As part of an extensive renovation of Germany's roughly 100-year-old Dresden Central Railway Station, 3M Dyneon provided the coating of Dyneon™ PTFE and Dyneon Fluoroplastics to the structure's glass fabric membranes. The use of these membranes is increasingly becoming more common due to their ability to be highly weather resistant and low maintenance. Installation of the 320,000-square-foot roof membranes began in May of 2003.

The owner of the building, DB Station & Service AG, has entrusted the modernization of the station, a partially protected historic monument, to the renowned British architect Lord Norman Foster of Thames Bank. Foster will combine the station's historic character with modern functional architecture in order to create a bright, friendly atmosphere for the roughly 70,000 people who visit the station daily.

The glass fabric membrane used in this project is from Verseidag-Indutex GmbH, and mass-produced by Skyspan GmbH (Europe). The membranes consist of coated glass fabric with a tensile strength of up to several tons per square inch, while weighing only four ounces per square foot.

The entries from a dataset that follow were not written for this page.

DFT results

According to DFT-r2SCAN, Pd4Pt [R-3m] (remark: metallic, and in good metals electrons carry most of the heat) has a bulk/shear modulus ratio of 3.40, a longitudinal wave velocity of 4.51 km s⁻¹, a transverse speed of sound of 2.07 km s⁻¹, an average sound velocity of 2.33 km s⁻¹, a Debye temperature θ_D of 282 K and a κ_L,min of 0.79 W/(m K).

According to DFT-r2SCAN, ZrPt8 [I4/mmm] (remark: metallic, and in good metals electrons carry most of the heat) has a bulk/shear modulus ratio of 3.00, a longitudinal wave velocity of 4.35 km s⁻¹, a transverse speed of sound of 2.09 km s⁻¹, an average sound velocity of 2.35 km s⁻¹, a Debye temperature θ_D of 279 K and a κ_L,min of 0.76 W/(m K).

According to DFT-r2SCAN, Ti6WSn [Amm2, No. 38] (remark: metallic, and in good metals electrons carry most of the heat) has a bulk/shear modulus ratio of 2.66, a longitudinal wave velocity of 5.19 km s⁻¹, a transverse speed of sound of 2.60 km s⁻¹, an average sound velocity of 2.91 km s⁻¹, a Debye temperature θ_D of 335 K and a κ_L,min of 0.86 W/(m K).

According to DFT-r2SCAN, NiIr [C2/m, No. 12] (remark: metallic, and in good metals electrons carry most of the heat) has a bulk/shear modulus ratio of 2.42, a longitudinal wave velocity of 5.03 km s⁻¹, a transverse speed of sound of 2.59 km s⁻¹, an average sound velocity of 2.91 km s⁻¹, a Debye temperature θ_D of 372 K and a κ_L,min of 1.1 W/(m K).

According to DFT-r2SCAN, Sc2Hf2C3 [C2/m, No. 12] (remark: metallic, and in good metals electrons carry most of the heat) has a bulk/shear modulus ratio of 1.28, a longitudinal wave velocity of 6.31 km s⁻¹, a transverse speed of sound of 3.90 km s⁻¹, an average sound velocity of 4.30 km s⁻¹, a Debye temperature θ_D of 524 K and a κ_L,min of 1.3 W/(m K).

At the DFT-r2SCAN level, Cu8Zn2Al [C2/m, No. 12] (remark: metallic, and in good metals electrons carry most of the heat) shows a bulk/shear modulus ratio of 3.03, a longitudinal wave velocity of 5.04 km s⁻¹, a transverse speed of sound of 2.41 km s⁻¹, an average sound velocity of 2.71 km s⁻¹, a Debye temperature θ_D of 352 K and a κ_L,min of 1.0 W/(m K).

According to DFT-r2SCAN, Hf3NiIr2Al3 [P-62m, No. 189] (remark: metallic, and in good metals electrons carry most of the heat) has a bulk/shear modulus ratio of 2.21, a longitudinal wave velocity of 4.87 km s⁻¹, a transverse speed of sound of 2.59 km s⁻¹, an average sound velocity of 2.89 km s⁻¹, a Debye temperature θ_D of 339 K and a κ_L,min of 0.86 W/(m K).

According to DFT-r2SCAN, MgNi5As2 [Immm] (remark: metallic, and in good metals electrons carry most of the heat) has a bulk/shear modulus ratio of 2.98, a longitudinal wave velocity of 5.39 km s⁻¹, a transverse speed of sound of 2.60 km s⁻¹, an average sound velocity of 2.92 km s⁻¹, a Debye temperature θ_D of 368 K and a κ_L,min of 1.1 W/(m K).

According to r2SCAN+U, Ba3MgMo2O9 [C2, No. 5] has a bulk/shear modulus ratio of 1.66, a longitudinal wave velocity of 6.15 km s⁻¹, a transverse speed of sound of 3.56 km s⁻¹, an average sound velocity of 3.95 km s⁻¹, a Debye temperature θ_D of 494 K and a κ_L,min of 1.3 W/(m K).

According to DFT-r2SCAN, Mg2Si2AsP3 [C2, No. 5] has a bulk/shear modulus ratio of 2.08, a longitudinal wave velocity of 6.85 km s⁻¹, a transverse speed of sound of 3.71 km s⁻¹, an average sound velocity of 4.14 km s⁻¹, a Debye temperature θ_D of 443 K and a κ_L,min of 1.0 W/(m K).

At the DFT-r2SCAN level, AgZn3GaS5 [P1, No. 1] shows a bulk/shear modulus ratio of 2.51, a longitudinal wave velocity of 5.09 km s⁻¹, a transverse speed of sound of 2.60 km s⁻¹, an average sound velocity of 2.91 km s⁻¹, a Debye temperature θ_D of 317 K and a κ_L,min of 0.77 W/(m K).

According to DFT-r2SCAN, MgNi3Si2 [P6/mmm, No. 191] (remark: metallic, and in good metals electrons carry most of the heat) has a bulk/shear modulus ratio of 1.93, a longitudinal wave velocity of 6.96 km s⁻¹, a transverse speed of sound of 3.86 km s⁻¹, an average sound velocity of 4.30 km s⁻¹, a Debye temperature θ_D of 547 K and a κ_L,min of 1.5 W/(m K).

The use of Dyneon PTFE and Dyneon Fluoroplastics provide the membranes with the unique properties necessary for their robust use in architecture. The surface of the coating is very smooth and has a long-lasting resistance to varied weather conditions. Dyneon PTFE possesses a nearly universal chemical stability and good mechanical properties.

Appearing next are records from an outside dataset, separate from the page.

crystal  space group  case  theory  remark  total spin moment ms of the cell [μ_B]  maximum site-projected spin moment [μ_B]
CsBe2BO3F2  No. 155  neutral v_{Be} center, periodic cell with 36 atoms  rSCAN  -  2  0.357
Li2S  No. 71  neutral v_{Li} center, biaxial ε∥ = +3.6% on (110), 24 atoms/cell  r2SCAN+rVV10  doubtful  0.333  0.077
ordered Sr0.5Ca0.5TiO3  No. 121  Bi_{Ca} center, 1 in every 4 substituted  r²SCAN  doubtful  0.474  0.046
Zn6S2Se3Te  No. 156  As_{Se} center (site 1 of 3), 1 in every 9 substituted  r²SCAN  doubtful  0.249  0.068
ilmenite-type MgSnO3  No. 148  Al_{Sn} center, 12.5% Al substitution  PBEsol  -  1  0.126
SnSi6C7  No. 160  Ga_{Si} center (site 4 of 6), 5.56% Ga substitution  PBEsol  doubtful  0.242  0.029
ordered YGa0.5Al0.5O3  No. 146  Hf_{Y} center (site 1 of 2), 1 in every 8 substituted  PBE+rVV10L  -  0.999  0.324
SbSBr  Pnma  Te substituting for Br, 1 in 8  LDA  doubtful: the moment doesn't fit the electron count, so bands are partly filled on this k-mesh  0.619  0.228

r²SCAN run on CoHf2Mn (space group I4/mmm) (remark: doubtful: it includes the strain energy of another functional's geometry) finished: energy relative to the P4/mmm order with 33% unlike pairs = -1.177 meV/atom
HSEsol run on ScBa2BiO6 (space group P4/mmm), P4/mmm order with 67% unlike pairs (remark: doubtful: it includes the strain energy of another functional's geometry) finished: energy relative to the P4/mmm order with 33% unlike pairs = -24.16 meV/atom
PET-OMAD-S (machine-learned potential) run on KLaO6Ti2 (space group P4/mmm), P4/mmm chemical order, 67% hetero-pairs finished: energy relative to the P4/mmm order with 33% unlike pairs = 1.784 meV/atom
AM05 run on BaHf2O6Sr (space group Fm-3m) (remark: doubtful: it includes the strain energy of another functional's geometry) finished: energy relative to the P4/mmm order with 33% unlike pairs = 3.216 meV/atom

Simulation summary

YScSi2O7 [C2]
functional: PET-MAD-S 1.6 (machine-learned potential)
average volume per atom: 12.2 Å³/atom

Ta2WMoP4 [P3m1]
functional: DFT (PBEsol)
average volume per atom: 14.8 Å³/atom

ordered TlCl0.5Br0.5 [R-3m]
functional: PET-OMAD-S (machine-learned potential)
average volume per atom: 33.4 Å³/atom

Pt2CuAl [P4/mmm], (100)-plane biaxial strain: +0.5%
functional: PET-MAD-S 1.6 (machine-learned potential)
average volume per atom: 13.9 Å³/atom

KTaO3 [Amm2]
functional: r2SCAN meta-GGA
average volume per atom: 12.7 Å³/atom
expt.: KTaO3 (Pm-3m): volume = 12.69 Å³/atom (298 K, diffraction)

Au5Sn [R32], -1.5% uniaxial strain along [1-100]
functional: PET-OMat-S (machine-learned potential)
average volume per atom: 18.9 Å³/atom
expt.: unstrained Au5Sn (R32): volume = 17.88 Å³/atom (diffraction)

PbSn4S5 [I4/mmm], -2% axial strain in the [110] direction
functional: DFT (PBEsol)
average volume per atom: 23.6 Å³/atom

cubic Ag2O, (001)-plane biaxial strain: -0.8%
functional: DFT (PBEsol)
average volume per atom: 17.3 Å³/atom
expt.: unstrained Ag2O (Pn-3m): volume = 17.50 Å³/atom (diffraction)

TiVSi4 [F222]
functional: MACE-MPA-0 (machine-learned potential)
average volume per atom: 13.2 Å³/atom

ordered ReS0.25Te1.75 [Cm]
functional: rev-vdW-DF2
average volume per atom: 24.1 Å³/atom

GaVTe4 [P2/m]
functional: PBE+D3(BJ)
average volume per atom: 25.6 Å³/atom

α-LiFeO2-type LiInO2, (001)-plane biaxial strain: +1.5%
functional: DFT (PBEsol)
average volume per atom: 11.0 Å³/atom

A key advantage of PTFE coatings is that they require neither softeners nor stabilizers, which can evaporate over time and can cause the coatings to become brittle. The PTFE allows the membranes to remain elastic and smooth so that even after a number of years of service, dirt and contaminants are unable to find cracks to settle into. After many years of use, rain showers are typically all that is needed to clean the roof. The long-lasting, weather-resistant properties and need for little or no maintenance are important factors in calculating the life-cycle costs and value of using such materials.

"We see that over the long term, fluoroplastics are an economical raw material for membrane coatings," said Helmut Frisch, product-group manager at Dyneon. "Their use provides for increased aesthetics and overall return on investment."

Dyneon, a 3M company, is one of the world's leading fluoropolymer producers with operations or representation in more than 50 countries. Headquartered in Oakdale, Minn., the company employs more than 800 people globally who are dedicated to customer service, technical and sales support, marketing, research application development, and production.